Copyright on anything broadcasted on television will be practically pointless in the near future. This, because with enough capacity, everyone will be able to record everything on TV. Every channel, every minute. This is legal, as long as the recorded shows are for personal use only. By storing all shows in perpetuity, everything ever broadcasted will be available to each individual forever.

Of course, every individual storing everything individually would be a extremely inefficient, so what would happen is that each person will only need to express his intention to record everything after which all shows will be available to him from the cloud. At a fee, of course, as it saves the individual from maintaining a sizable storage facility himself. It would be like TiVo on steroids.

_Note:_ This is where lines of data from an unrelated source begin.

Calculated properties

HSE06 on r2SCAN geometries run on amorphous oxide of In and Ga in the atomic ratio 2:1, Ga atom (bonded to 5 O; 3.61 Å from the defect) at interstitial H (charge +1; as a hydroxyl; nearest metals Ga at 2.4 Å, In at 2.4 Å, Ga at 2.6 Å, Ga at 2.6 Å and In at 2.8 Å) (remark: such values missed their lab check; a learned potential made the glass; includes a lasting rearrangement of the glass; the sign means little, as η is near 1) finished: C_Q(⁷¹Ga) = -13.5 MHz
r2SCAN+rVV10 run on free-standing (011) slab of monoclinic (P21/c) HfO2 with 8 cation layers, H2O coverage of 3 per 37 Å² on each side (remark: not checked against measurements) finished: layer-averaged bond length for cation layer 1 (layer 1 outermost, both faces averaged) = 2.123 Å, layer-averaged bond length for cation layer 2 (layer 1 outermost, both faces averaged) = 2.113 Å, layer-averaged bond length for cation layer 3 (layer 1 outermost, both faces averaged) = 2.121 Å, layer-averaged bond length for cation layer 4 (layer 1 outermost, both faces averaged) = 2.120 Å
r²SCAN run on amorphous indium gallium zinc oxide with an atomic ratio of In:Ga:Zn = 1:1:2, O atom (bonded to 4 Zn; 3.34 Å from the defect) at an O vacancy (charge 0; the missing O was bonded to 2 In and 2 Zn; nearest metals Zn at 1.7 Å, In at 1.8 Å, In at 2.5 Å, Zn at 2.6 Å and Zn at 3.5 Å) (remark: not checked against measurements; a learned potential made the glass; with the core hole its sign may differ) finished: initial-state oxygen 1s core-electron binding energy minus its mean value in the film without defects = -0.06 eV, O 1s binding energy shift without final-state effects, relative to the same atom in the absence of the defect = -0.15 eV
r2SCAN+rVV10//rev-vdW-DF2 run on *HCOO → *HCO + *O over Mo(111) (remark: not checked against measurements) finished: reaction energy at infinite separation of the adsorbed species = -0.32 eV
r²SCAN run on hexagonal tantalum(III) nitride (TaN) [P-6m2], structure type WC, [0001] tensile test at a constant 4 GPa confining pressure, otherwise relaxed, stress and strain zeroed after hydrostatic loading (remark: past the first instability in r2SCAN) finished: enthalpy per atom at 17.5% tensile strain relative to zero strain = 643.2 meV/atom, enthalpy per atom at 20% tensile strain relative to zero strain = 809.6 meV/atom, enthalpy per atom at 22.5% tensile strain relative to zero strain = 987.2 meV/atom, enthalpy per atom at 25% tensile strain relative to zero strain = 1174.0 meV/atom, enthalpy per atom at 27.5% tensile strain relative to zero strain = 1367.9 meV/atom, enthalpy per atom at 30% tensile strain relative to zero strain = 1566.8 meV/atom
r2SCAN with semicore states run on amorphous indium gallium zinc oxide with an atomic ratio of In:Ga:Zn = 5:1:3, In atom (bonded to 6 O at 2.11 to 2.32 Å), quenched sample no. 3, free of defects (remark: such values missed their lab check, which had only other elements; a learned potential made the glass) finished: indium-115 quadrupolar coupling C_Q = -176 MHz
r²SCAN run on amorphous In-Zn oxide (In:Zn = 1:2), O atom (bonded to 1 In and 3 Zn at 1.96 to 2.11 Å), defect-free, quenched sample 1 (remark: such values missed their lab check; a learned potential made the glass) finished: ¹⁷O quadrupole coupling constant (C_Q) = -1.76 MHz, quadrupole asymmetry parameter η = 0.66
r²SCAN run on amorphous SiOCN with 11% H and one added Mo atom, charge state 0, averaged over the lowest-energy site in each cell (remark: this method missed its lab check; the glass is a bond-switching model) finished: dNN of Mo = 1.87 Å
r2SCAN with HSE06 band edges run on 3C-SiC [F-43m], Cu on C's site, in the growth that favours it most, with chemical potentials relative to the elements of -0.1 eV for Cu and -0.59 eV for C (remark: an unsure finite-size correction; not checked against measurements) finished: defect formation energy ΔHD,q (q = +3, EF = EV) = 1.76 eV
transition-state theory on optB88-vdW//r2SCAN+rVV10 run on Ru(0001) (clean surface), reaction [C7H5O]* + HfCp(NMe2)3 → NMe2* + [C7H5O]Hf(C5H5)(NMe2)2* (HfCp(NMe2)3 = (cyclopentadienyl)tris(dimethylamido)hafnium) at a full inhibitor layer of benzaldehyde (bound by benzaldehyde → C7H5O* + ½ H2; 2.5 per nm²), at a gas pressure of 10 Pa, in a 1.57 nm² simulation cell (remark: not checked against measurements; a higher saddle may lie on the way; a surface atom is drawn up, over an unknown barrier; from a constrained structure, not a true saddle; with estimated vibrations) finished: log10 k_fwd (k_fwd in s⁻¹, adsorbed reactant) at 250 °C = -8.9
r2SCAN-D4//ωB97X-D3(BJ) run on the gas-phase dissociative ionization e⁻ + CF3Br → CF3⁺ + Br + 2 e⁻ finished: thermochemical reaction threshold ΔE(0 K) = 12.03 eV
LAK on r2SCAN geometries run on amorphous indium gallium zinc oxide with an atomic ratio of In:Ga:Zn = 2:3:1, Zn atom (bonded to 3 O and 1 H; to 4 O without the defect; 1.70 Å from the defect) at an O vacancy holding two H (charge 0; as two H on metals; the missing O was bonded to 1 In and 2 Ga; nearest metals Ga at 1.8 Å, In at 2.1 Å, Ga at 2.5 Å, Zn at 3.3 Å and Ga at 3.4 Å) (remark: such values missed their lab check; a learned potential made the glass) finished: C_Q (e²qQ/h) of ⁶⁷Zn = 19.7 MHz
transition-state theory on HSE06-D3(BJ)//r2SCAN+rVV10 run on amorphous Si3N4 with 4.3 NH2 and 4.3 NH per nm², reaction [C5H7O2]* + HfCl4 → Cl* + [C5H7O2]HfCl3 at a full inhibitor layer of acetylacetone (enol) (bound by Hacac + NH2* → C5H7O2* + NH3; 3.4 per nm²), less one molecule per cell,, 1.16 nm² cell, gas at 10 Pa (remark: not checked against measurements; an unconfirmed saddle; its edge-sharing tetrahedra may be unusually reactive; one patch of a glass that a learned potential made; the separated products may be too high; the slab has a lower form; with estimated vibrations) finished: log10(r_net / s⁻¹) per site at 150 °C, competing reactions neglected = -12.5, log10(r_net / s⁻¹) per site at 250 °C, competing reactions neglected = -7.9, log10(r_net / s⁻¹) per site at 350 °C, competing reactions neglected = -6.6
ωB97X-D3(BJ) run on the gas-phase addition MoOCl4 + HCl → Mo(OH)Cl5 finished: H–Cl distance in the product (broken bond) = 2.47 Å, residual H···Cl Mayer bond order in the product after cleavage of that bond = 0.02, newly formed Mo–Cl bond distance in the product = 2.35 Å, MBO(Mo–Cl) for the new bond in the product = 1.02, newly formed H–O bond distance in the product = 0.97 Å, MBO(H–O) for the new bond in the product = 0.92
RPBE run on single Mo adatom on uncoated TiN(100), no reaction with the surface (remark: the same calculation in r2SCAN+rVV10 missed its lab check) finished: energy released on adsorbing a free atom from vacuum (positive if exothermic) = 1.69 eV
PBE0-D3(BJ)//ωB97X-D3(BJ) run on gaseous Ni(NH2NH)(tmeda)Cl, tmeda: tetramethylethylenediamine (remark: a ground state's spin is unsure) finished: singlet–triplet gap (ES − ET) = 7.8 kJ mol⁻¹
r2SCAN-D4//ωB97X-D3(BJ) run on gas-phase dissociative electron attachment e⁻ + SeCl(OEt) → Se(OEt)⁻ + Cl (remark: not checked against measurements) finished: thermochemical reaction threshold ΔE(0 K) = 0.94 eV
HSE06 run on near-interface Al_Ga with added F in a-SiO2/a-InGaZnO4 (model 2), depth in a-InGaZnO4 = 4.1 Å, relative to interface 1 (remark: one site in one model; this method missed its lab check) finished: isotropic HFCC (17O) of the atom with the largest spin population, charge state 0 = -51.9 MHz
HSE06 on r2SCAN geometries run on ZnO (space group P63mc) doped with 2.6×10²¹ cm⁻³ Al (6.25% of the Zn sublattice), periodic dopants in the neutral charge state, lattice vectors of the r2SCAN-relaxed undoped host, spin-orbit effects omitted (remark: not checked against measurements) finished: Fermi energy EF above the conduction-band minimum (CBM) = 1.807 eV
B2GP-PLYP-D3(BJ)//ωB97X-D3(BJ) run on polar dissociation of an isolated Ta(SiH3)Cl4 molecule to Ta(SiH3)Cl3⁺ and Cl⁻ by electron impact (remark: not checked against measurements) finished: thermochemical reaction threshold ΔE(0 K) = 7.48 eV
optB88-vdW//rev-vdW-DF2 run on O2(a) → 2 O(a) over Rh(111) predosed with Cl to 6.0 atoms/nm², in-plane cell area 1.01 nm² (remark: not checked against measurements) finished: reaction energy at infinite separation of the adsorbed species = -2.05 eV
ωB97M-V//ωB97X-D3(BJ) run on gaseous Mo(EtCp)(CO)2(NO), name: dicarbonyl(ethylcyclopentadienyl)(nitrosyl)molybdenum finished: cation energy change on optimisation from the neutral molecule's geometry = -0.34 eV, energy change on structural relaxation of the anion after vertical electron attachment = -0.56 eV
ωB97M-V/SMD//B3LYP-D4 run on aqueous cleavage of the Si-H bond of Si(BH3⁻)(SiH3)(OH)-H (a cluster model of silicon with boron) by OH⁻, plus 3 explicit H2O, etchant conc. 1 M, proceeding associatively (remark: this method missed its lab check; continuum solvation is poor at so high a charge) finished: ΔEel(separated reactants → product complex) = -94.3 kJ mol⁻¹
ωB97M-V//ωB97X-D3(BJ) run on gaseous Ir(CO)(PMe3), name: carbonyl(trimethylphosphine)iridium (remark: not checked against measurements) finished: vertical ionization potential = 7.14 eV, anion VDE = 1.43 eV
PBEsol on HSE06 geometries run on monoclinic gallium sesquioxide, Cr atom occupying a Ga lattice site, charge +2, spin 1/2, on the Ga site with 4 O at a mean 1.84 Å, about Cs symmetry, nucleus: O with 1 Cr at 1.69 Å and 1 Ga at 2.14 Å, 1.69 Å from the atom with the most spin (remark: the sign means little, as η is near 1) finished: electric quadrupole interaction constant eQV_zz/h of O-17 = 2.07 MHz
r²SCAN run on Si solute at the Σ9 (221)[1-10] STGB in fcc Cu, boundary loaded with 1.3 solute atoms per nm² (remark: this method missed its lab check) finished: segregation energy at the most favorable segregation site, referenced to the lowest-energy bulk Cu site (negative means segregation is favorable) = -0.22 eV
PBE0-D3(BJ)//ωB97X-D3(BJ) run on reactant complex for gas-phase abstraction from TaI5 by SiH3 to give TaI4 and SiH3I, doublet state (remark: not checked against measurements; strong spin-orbit coupling is left out) finished: enthalpy change from the free reactants at 298 K = -28.3 kJ mol⁻¹
HSE06 on r2SCAN geometries run on amorphous oxide of Ga and Zn in the atomic ratio 2:1, O atom (bonded to 2 Ga and 2 Zn; 2.65 Å from the defect) at interstitial H (charge -1; as H on metal; nearest metals Zn at 1.7 Å, Zn at 1.8 Å, Zn at 1.9 Å, Ga at 3.1 Å and Ga at 3.5 Å) (remark: such values missed their lab check; a learned potential made the glass; usually not the lowest form at this charge; includes a lasting rearrangement of the glass) finished: ¹⁷O quadrupole coupling constant (C_Q) = -3.76 MHz
ωB97M-V//ωB97X-D3(BJ) run on gas-phase ion-pair formation e⁻ + Zr(NMe2)(OH)2 → Zr(NMe2)(OH)⁺ + OH⁻ + e⁻ (remark: not checked against measurements) finished: thermochemical reaction threshold ΔE(0 K) = 9.64 eV
ωB97M-V/SMD//B3LYP-D4 run on intermediate in the aqueous oxidation of the Si-Si bond of SiH2(OH)-SiF3 (a cluster model of silicon) by HO2⁻, 3 further explicit waters, etchant at 1 mol/L, multistep oxidation; at this point: with the bond whole finished: Si-Si Wiberg bond order (bond to the leaving group) = 0.83, charge of the central Si in Knizia's intrinsic atomic orbital scheme = 0.72 e, IAO charge on the leaving Si = 1.62 e
r2SCAN+rVV10 run on HCHO adsorbate on the (0001) surface of α-quartz SiO2 with a geminal silanol coverage of 9.7 per nm², non-dissociative adsorption, θ = 0.70 nm⁻² (remark: at best metastable, as a reacted form is lower in r2SCAN+rVV10) finished: net Bader charge of the adsorbate = 0.01 e, vacuum level shift ΔE_vac due to adsorption = -0.45 eV
PBE0-D3(BJ)/SMD//B3LYP-D4 with no outer waters run on aqueous conversion of [Ru(SO4)(OH)(H2O)4] (octahedral, doublet, ligand bound by 1 sulfuryl O) to [Ru(SO4)(OH)(H2O)3] (octahedral, doublet, ligand bound by 2 sulfuryl O), balanced by liquid water; ligand, in any protonation state: sulfate (remark: not checked against measurements) finished: change in standard Gibbs free energy at 25 °C = 13.8 kJ mol⁻¹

Alternatively, but similarly, all TV channels could be recorded by one entity, after which all shows will be made available at a fee.
Sure, the amount of storage required is sizable. Let's say 1000 channels will be tracked. Let's say each hour generates 400MB of video (not HD, but not bad either). That's 1000 channels * 400MB * 24 hours = 10TB, that is, 10 terabyte per day.

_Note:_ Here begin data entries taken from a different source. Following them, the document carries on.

CHCO(a) → CHC(a) + O(a) on the Co(0001) facet; r2SCAN+rVV10//rev-vdW-DF2 (remark: not checked against measurements); reaction energy (each species adsorbed separately): -0.45 eV
Ta(110) with 4.9 Cl per nm² on its terrace, etch step *TaCl3 + *Cl → TaCl4(g) (the Ta is an adatom, and takes Cl from the terrace), 1.23 nm² cell; r2SCAN+rVV10 (remark: not checked against measurements; the open-shell product is less sure); reaction energy (to the separated products): 4.87 eV; desorption energy of the gaseous product (from its lowest adsorbed form found): 4.53 eV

## ordered Cd0.5Hg0.5Se [Cm, #8], under biaxial strain of -1.5% in the (001) plane
DFT (PBEsol) results
remark: without LO-TO splitting
top zone-centre optical mode: 185 1/cm

## SnAgHf [P6_3mc, #186]
DFT (r2SCAN) results
calculated band gap: 0.00 eV

## Cd4MgSeTe4 [Imm2, #44]
DFT (PBEsol) results
bulk modulus: 42 GPa

## ScZr2N2 [Immm]
DFT (PBEsol) results
polycrystalline P-wave velocity: 7.180 km s⁻¹
vt (polycrystal): 4.189 km s⁻¹
Debye temperature from elastic constants: 572.1 K

## TiCdLiNaO4 [I-4, #82], under biaxial strain of -1.5% in the (001) plane
CHGNet 0.3.0 (machine-learned potential) results
strain energy Es: 0.788 meV per atom
mean in-plane normal stress in the tension-positive convention: -0.628 GPa

## Ga2AlInP4 [Amm2, #38]
r²SCAN+D4 results
formation energy per atom: -0.51 eV/atom

## Ga4ZnCdO8 [R3m, #160]
DFT (LDA) results
conduction-band effective mass: 0.21 m0

## 1T-HfTe2 [P-3m1, #164], at p = 1.5 GPa
r²SCAN+D3(BJ) results
remark: without LO-TO splitting
top zone-centre optical mode: 188 1/cm

## NaKSbH [P3m1, #156]
DFT (r2SCAN) results
static dielectric constant κ: 11.4

## AuNO2F6 [P2/m, #10], at p = 2 GPa
r²SCAN+D3(BJ) results
remark: doubtful
average volume per atom: 11.9 Å^3/atom

## Bi3Ga4Sb [P-43m, #215]
hybrid DFT (HSE06) results
density of states within about 0.4 eV of the Fermi energy: 0.040 states/eV per atom

## MgPb2SSe2 [Imm2, #44], uniaxial [100] strain of +0.75%
TM results
strain energy Es: 0.288 meV per atom
uniaxial normal stress (compression negative): 0.510 GPa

This is actually not all that much. For example, online storage facility Mozy in the middle of last year was already storing 15 petabytes. This is roughly 1500 days worth of video from 1000 channels.
This, while Google processes at least 20 petabytes of data... every day.

Storing data on Amazon's S3 service currently costs as little as 5 dollar cents per GB, making the cost of one day of storage a mere 0.05 * 10000 = 500 USD. It shouldn't be too hard to capitalize on these expenses.